This was a premeditated murder. Everybody knows this. This was not a spur of the moment killing in the heat of passion. This was well thought-out. He should have been charged with first degree murder, tried, convicted, and sentenced to life in prison with no parole. Anything less than that is an injustice.

I have followed this case carefully since I first heard about it, which was about 90 minutes after the murder of Lawrence King.
heartandmind

Moline, IL

#22 Nov 22, 2011
Jerald wrote:
<quoted text>
I never said that he didn't know it was "a good idea" to kill a person or that he didn't know it was wrong, or that he shouldn't suffer punishment.
Based on the totality of the evidence, I just feel that the prosecutor's decision to direct file the case on the defendant as an adult was incorrect (no hearing was held), and the jury's difficulty reaching a verdict appears to support that assessment.
in the cnn report, indeed, brandon did stand trial in juvenile court. the jury was "hung" so to speak, so the DA changed the charges and brought it before the "adult" courts. brandon, now 17, decided to plea out instead of a trial.

“What Goes Around, Comes Around”

Since: Mar 07

Kansas City, MO.

#23 Nov 22, 2011
RevBawneyFwankfooter wrote:
<quoted text>
GOBBLE GOBBLE GOBBLE!!!
Turkey boy is back! ROTFL@U

“Post-religious”

Since: Apr 08

Location hidden

#24 Nov 22, 2011
heartandmind wrote:
<quoted text>
in the cnn report, indeed, brandon did stand trial in juvenile court. the jury was "hung" so to speak, so the DA changed the charges and brought it before the "adult" courts. brandon, now 17, decided to plea out instead of a trial.
If CNN reported that, they are wrong. McInerney was tried in criminal (adult) court, as the linked article above correctly notes.

Juvenile "trials" aren't open to the press and public in California. They are known as "adjudicatory hearings" and prior to the passage of Proposition 21 in 2000, prosecutors needed to go through a judge in a "transfer of waiver" hearing to prove that it would be appropriate to move a particular juvenile into the criminal (or adult) court. Since the passage of that proposition, prosecutors have the discretion to file directly against a juvenile in criminal court without going through a waiver hearing.

The evidence in at least one study suggests that the rate of direct-filings vary widely by county and that Ventura County -- the county that prosecuted Brandon McInerney -- is 5 times more likely to direct-file, has shown worse juvenile crime trends than in other counties, and targets disproportionately younger offenders than other counties.
http://www.cjcj.org/files/What_has_been_the_e...

“Post-religious”

Since: Apr 08

Location hidden

#25 Nov 22, 2011
nhjeff wrote:
<quoted text>
It also said he is not eligible for credit for good behavior. It sounds like he'll do the entire 21 years, no matter what.
Where does it say that? He won't get credit for time served awaiting and during trial, but all prisoners in the state system who are eligible for parole are eligible for behavior credits. This isn't the federal system.
heartandmind

Moline, IL

#26 Nov 22, 2011
http://www.cnn.com/2011/11/21/justice/califor...
Months after a jury couldn't decide his fate, a Southern California teen has agreed to plead guilty for gunning down a gay classmate three years ago in their junior high classroom.

In September, a judge declared a mistrial in the case of Brandon McInerney, now 17, after jurors said they were hopelessly deadlocked following a nine-week trial on whether he should be found guilty of manslaughter or murder. The next month, the Ventura County District Attorney's Office announced that McInerney would be retried on first-degree murder charges as an adult. McInerney also was tried as an adult in the first trial.

-----

According to the forum thread on the Brandon McInerney case, by what name are juvenile "trials" known in California?

-----

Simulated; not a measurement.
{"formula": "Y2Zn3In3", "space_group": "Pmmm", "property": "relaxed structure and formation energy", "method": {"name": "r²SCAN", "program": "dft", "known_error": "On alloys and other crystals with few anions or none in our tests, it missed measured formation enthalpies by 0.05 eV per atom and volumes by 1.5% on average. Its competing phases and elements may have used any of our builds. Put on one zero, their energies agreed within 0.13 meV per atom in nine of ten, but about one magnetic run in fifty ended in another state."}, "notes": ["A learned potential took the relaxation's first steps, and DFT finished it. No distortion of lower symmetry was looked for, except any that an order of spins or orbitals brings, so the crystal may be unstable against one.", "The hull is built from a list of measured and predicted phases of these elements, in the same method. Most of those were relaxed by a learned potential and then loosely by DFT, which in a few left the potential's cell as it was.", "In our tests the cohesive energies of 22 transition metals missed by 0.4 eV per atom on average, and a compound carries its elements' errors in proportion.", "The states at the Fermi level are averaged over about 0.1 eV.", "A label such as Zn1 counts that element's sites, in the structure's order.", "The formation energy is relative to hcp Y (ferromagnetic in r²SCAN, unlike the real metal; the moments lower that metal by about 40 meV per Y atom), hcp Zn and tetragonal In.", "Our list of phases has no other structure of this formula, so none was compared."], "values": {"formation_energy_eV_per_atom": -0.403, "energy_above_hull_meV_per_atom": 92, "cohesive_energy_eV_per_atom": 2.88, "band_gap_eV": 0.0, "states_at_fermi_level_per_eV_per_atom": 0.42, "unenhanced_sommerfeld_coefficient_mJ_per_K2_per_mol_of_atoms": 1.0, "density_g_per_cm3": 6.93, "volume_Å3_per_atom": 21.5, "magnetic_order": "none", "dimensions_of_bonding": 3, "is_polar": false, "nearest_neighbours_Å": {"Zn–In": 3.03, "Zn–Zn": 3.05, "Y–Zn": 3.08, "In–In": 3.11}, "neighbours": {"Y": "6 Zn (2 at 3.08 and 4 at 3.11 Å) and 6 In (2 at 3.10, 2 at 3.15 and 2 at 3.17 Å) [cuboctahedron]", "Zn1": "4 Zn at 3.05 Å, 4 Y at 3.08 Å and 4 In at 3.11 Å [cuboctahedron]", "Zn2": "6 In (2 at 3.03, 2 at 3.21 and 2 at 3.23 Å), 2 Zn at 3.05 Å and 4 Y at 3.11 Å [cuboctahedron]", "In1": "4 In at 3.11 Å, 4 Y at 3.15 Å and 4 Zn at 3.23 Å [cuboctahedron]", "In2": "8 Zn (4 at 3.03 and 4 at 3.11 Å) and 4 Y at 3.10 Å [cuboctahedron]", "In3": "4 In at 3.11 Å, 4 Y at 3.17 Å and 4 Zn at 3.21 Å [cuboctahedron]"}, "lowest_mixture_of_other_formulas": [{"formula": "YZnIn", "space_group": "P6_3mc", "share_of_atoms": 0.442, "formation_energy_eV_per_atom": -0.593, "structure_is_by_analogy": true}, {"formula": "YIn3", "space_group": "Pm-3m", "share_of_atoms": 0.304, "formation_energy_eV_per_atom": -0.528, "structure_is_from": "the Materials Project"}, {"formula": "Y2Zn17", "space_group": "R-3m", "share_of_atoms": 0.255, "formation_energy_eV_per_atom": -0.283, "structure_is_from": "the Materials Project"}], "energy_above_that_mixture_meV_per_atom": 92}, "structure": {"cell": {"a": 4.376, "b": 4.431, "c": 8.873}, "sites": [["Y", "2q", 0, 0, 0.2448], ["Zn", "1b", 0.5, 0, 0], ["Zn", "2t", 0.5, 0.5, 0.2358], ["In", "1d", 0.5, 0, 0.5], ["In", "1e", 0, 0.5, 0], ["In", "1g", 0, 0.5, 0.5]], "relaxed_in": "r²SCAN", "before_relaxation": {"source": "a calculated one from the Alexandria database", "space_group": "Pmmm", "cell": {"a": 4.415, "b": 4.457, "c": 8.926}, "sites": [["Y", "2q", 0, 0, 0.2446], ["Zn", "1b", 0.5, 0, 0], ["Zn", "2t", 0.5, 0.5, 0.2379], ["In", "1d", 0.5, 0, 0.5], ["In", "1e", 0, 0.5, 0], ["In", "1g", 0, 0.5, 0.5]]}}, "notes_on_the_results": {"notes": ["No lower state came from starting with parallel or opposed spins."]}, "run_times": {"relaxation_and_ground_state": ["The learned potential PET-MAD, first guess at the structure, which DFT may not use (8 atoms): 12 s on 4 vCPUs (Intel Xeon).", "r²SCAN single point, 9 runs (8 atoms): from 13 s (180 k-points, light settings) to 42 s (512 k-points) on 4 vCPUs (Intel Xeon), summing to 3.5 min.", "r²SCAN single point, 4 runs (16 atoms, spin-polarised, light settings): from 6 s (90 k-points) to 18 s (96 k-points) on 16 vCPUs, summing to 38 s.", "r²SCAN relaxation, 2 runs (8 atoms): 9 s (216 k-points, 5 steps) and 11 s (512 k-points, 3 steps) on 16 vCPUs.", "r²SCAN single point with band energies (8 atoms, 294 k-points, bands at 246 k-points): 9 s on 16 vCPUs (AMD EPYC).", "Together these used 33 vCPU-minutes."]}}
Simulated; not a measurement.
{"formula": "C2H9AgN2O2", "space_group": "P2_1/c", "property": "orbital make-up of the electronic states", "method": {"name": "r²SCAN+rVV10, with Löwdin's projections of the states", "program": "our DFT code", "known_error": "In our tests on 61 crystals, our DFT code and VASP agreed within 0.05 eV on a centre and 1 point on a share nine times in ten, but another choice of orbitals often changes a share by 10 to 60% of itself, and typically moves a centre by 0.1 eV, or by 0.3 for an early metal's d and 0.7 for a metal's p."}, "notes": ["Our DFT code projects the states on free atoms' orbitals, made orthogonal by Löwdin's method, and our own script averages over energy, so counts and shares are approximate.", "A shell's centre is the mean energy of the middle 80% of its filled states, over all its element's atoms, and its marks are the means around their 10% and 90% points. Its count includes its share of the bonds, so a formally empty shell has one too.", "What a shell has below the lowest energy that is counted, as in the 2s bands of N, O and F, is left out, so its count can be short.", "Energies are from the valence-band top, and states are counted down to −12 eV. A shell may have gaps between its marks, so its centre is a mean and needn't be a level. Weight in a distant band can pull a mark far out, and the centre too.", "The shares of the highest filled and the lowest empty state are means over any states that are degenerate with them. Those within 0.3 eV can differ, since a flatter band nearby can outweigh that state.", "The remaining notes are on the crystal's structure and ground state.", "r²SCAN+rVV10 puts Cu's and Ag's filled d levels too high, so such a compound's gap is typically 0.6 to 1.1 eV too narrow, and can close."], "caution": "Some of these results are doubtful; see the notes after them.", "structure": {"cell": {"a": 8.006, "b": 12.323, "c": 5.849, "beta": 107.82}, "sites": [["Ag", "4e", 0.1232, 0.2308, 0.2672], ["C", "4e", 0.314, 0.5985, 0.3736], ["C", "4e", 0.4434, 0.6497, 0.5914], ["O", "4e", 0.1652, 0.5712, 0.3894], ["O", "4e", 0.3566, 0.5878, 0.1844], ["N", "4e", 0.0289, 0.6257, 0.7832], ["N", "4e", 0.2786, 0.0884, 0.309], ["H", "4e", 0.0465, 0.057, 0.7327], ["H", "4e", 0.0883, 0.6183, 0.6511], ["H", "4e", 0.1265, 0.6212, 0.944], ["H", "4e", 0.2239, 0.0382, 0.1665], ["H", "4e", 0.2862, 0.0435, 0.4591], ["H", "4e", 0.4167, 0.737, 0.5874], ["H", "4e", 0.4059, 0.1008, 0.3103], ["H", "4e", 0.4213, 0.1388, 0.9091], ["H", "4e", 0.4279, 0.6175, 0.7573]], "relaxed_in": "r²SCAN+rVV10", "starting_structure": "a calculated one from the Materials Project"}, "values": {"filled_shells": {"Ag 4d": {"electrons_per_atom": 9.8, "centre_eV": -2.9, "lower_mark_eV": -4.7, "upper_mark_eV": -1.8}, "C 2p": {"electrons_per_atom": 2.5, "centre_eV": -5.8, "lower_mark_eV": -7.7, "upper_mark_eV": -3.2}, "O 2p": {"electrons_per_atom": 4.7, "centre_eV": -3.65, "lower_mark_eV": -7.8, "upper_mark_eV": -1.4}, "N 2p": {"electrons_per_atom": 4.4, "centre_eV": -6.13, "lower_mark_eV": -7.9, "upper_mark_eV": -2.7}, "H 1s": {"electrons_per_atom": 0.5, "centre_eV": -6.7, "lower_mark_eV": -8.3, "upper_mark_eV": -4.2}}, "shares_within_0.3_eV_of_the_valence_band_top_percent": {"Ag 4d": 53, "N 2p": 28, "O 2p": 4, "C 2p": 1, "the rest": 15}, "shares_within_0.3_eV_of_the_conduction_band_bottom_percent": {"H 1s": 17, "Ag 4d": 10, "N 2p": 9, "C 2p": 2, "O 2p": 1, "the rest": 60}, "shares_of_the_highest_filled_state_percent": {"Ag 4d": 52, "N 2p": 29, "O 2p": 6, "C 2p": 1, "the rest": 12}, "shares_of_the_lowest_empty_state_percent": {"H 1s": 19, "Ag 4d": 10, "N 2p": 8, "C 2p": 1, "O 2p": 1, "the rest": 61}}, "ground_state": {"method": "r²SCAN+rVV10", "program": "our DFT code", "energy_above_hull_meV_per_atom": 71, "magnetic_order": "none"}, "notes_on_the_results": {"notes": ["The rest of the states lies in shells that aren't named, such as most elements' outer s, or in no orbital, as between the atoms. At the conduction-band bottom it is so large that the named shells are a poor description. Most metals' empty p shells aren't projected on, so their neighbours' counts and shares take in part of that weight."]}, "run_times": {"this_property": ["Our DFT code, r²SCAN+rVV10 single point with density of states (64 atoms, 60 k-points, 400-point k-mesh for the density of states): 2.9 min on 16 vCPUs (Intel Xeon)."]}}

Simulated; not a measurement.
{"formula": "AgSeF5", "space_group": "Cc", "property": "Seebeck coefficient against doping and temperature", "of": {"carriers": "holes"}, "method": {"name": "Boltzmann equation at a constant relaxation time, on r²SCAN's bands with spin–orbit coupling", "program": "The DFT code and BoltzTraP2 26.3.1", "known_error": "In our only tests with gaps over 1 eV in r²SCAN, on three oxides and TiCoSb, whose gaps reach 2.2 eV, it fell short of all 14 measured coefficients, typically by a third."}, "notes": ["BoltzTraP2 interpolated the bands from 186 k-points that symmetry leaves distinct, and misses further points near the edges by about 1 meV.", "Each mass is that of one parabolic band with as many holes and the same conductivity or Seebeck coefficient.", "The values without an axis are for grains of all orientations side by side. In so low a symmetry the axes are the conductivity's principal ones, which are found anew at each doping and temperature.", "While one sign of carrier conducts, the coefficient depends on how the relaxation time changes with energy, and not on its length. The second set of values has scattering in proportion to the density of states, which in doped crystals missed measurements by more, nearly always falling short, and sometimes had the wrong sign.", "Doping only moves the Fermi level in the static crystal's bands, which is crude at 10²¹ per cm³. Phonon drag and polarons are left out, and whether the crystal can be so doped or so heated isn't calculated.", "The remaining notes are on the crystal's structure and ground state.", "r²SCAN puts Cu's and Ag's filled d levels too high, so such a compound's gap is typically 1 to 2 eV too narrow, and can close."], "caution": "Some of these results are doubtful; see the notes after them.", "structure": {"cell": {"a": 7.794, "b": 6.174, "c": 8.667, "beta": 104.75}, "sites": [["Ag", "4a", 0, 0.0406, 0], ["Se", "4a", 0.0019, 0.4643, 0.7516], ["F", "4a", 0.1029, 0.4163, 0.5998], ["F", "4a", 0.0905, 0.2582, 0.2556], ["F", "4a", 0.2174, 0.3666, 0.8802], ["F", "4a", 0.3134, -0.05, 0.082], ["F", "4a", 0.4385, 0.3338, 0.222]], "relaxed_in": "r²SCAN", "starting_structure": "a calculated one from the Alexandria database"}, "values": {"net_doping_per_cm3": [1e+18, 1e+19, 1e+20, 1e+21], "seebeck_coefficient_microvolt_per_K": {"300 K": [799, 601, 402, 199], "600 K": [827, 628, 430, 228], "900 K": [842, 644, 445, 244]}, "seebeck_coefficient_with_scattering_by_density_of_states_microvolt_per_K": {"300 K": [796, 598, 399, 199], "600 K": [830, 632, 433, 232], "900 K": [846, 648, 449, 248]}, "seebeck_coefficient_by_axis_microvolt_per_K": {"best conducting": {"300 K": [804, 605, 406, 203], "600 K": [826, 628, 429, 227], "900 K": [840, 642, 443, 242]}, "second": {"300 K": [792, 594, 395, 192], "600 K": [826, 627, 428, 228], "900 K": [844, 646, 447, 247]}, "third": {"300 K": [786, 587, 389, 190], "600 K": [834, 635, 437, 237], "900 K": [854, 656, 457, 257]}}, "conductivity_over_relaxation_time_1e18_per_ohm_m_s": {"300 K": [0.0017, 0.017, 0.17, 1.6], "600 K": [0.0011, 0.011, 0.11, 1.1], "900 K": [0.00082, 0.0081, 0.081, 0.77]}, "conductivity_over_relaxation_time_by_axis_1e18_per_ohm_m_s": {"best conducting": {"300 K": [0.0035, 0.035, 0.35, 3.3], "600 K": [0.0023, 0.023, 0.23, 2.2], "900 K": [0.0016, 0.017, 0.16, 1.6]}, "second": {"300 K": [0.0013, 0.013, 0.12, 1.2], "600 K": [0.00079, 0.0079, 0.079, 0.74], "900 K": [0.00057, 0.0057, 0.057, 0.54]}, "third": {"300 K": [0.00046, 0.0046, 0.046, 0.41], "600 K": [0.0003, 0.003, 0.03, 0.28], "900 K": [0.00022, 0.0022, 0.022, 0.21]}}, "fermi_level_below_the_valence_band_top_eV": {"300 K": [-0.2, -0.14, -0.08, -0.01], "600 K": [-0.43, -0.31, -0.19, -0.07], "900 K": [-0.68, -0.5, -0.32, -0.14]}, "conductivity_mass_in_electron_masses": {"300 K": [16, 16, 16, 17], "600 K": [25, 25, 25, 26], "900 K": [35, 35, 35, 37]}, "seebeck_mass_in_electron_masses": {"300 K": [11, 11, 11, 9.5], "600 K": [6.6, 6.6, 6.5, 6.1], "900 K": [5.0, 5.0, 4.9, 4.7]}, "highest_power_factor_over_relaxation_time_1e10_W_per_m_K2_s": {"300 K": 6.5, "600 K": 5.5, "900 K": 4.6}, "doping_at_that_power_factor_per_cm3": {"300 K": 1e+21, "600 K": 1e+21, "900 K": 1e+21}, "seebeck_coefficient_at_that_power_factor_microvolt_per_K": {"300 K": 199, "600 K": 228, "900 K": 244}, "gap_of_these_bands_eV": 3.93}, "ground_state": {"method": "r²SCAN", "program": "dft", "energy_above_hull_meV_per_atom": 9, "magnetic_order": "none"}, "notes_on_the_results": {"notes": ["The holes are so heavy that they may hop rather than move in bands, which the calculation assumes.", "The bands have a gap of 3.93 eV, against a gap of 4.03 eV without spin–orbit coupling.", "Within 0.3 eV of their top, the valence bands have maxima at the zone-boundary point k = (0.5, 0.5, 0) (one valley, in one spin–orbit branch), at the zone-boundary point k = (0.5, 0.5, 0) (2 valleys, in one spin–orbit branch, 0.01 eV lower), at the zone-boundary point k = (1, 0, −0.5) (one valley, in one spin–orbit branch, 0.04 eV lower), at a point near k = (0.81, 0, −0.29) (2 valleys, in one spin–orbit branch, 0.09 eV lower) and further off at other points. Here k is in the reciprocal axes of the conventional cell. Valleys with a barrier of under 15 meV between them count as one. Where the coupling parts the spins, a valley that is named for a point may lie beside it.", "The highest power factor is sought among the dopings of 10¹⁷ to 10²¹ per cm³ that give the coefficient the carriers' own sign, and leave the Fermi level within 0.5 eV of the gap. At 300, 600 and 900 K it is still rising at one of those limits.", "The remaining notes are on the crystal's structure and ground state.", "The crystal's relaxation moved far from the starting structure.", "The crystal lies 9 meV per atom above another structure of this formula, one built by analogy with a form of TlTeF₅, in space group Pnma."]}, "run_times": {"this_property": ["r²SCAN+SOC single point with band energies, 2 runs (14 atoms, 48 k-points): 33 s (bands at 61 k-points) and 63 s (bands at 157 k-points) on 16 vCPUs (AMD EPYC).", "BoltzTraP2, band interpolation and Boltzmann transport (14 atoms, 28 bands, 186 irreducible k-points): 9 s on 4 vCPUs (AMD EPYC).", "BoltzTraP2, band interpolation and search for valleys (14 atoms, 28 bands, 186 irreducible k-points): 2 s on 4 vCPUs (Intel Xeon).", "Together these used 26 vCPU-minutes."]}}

-----

- [Answer] They are known as "adjudicatory hearings".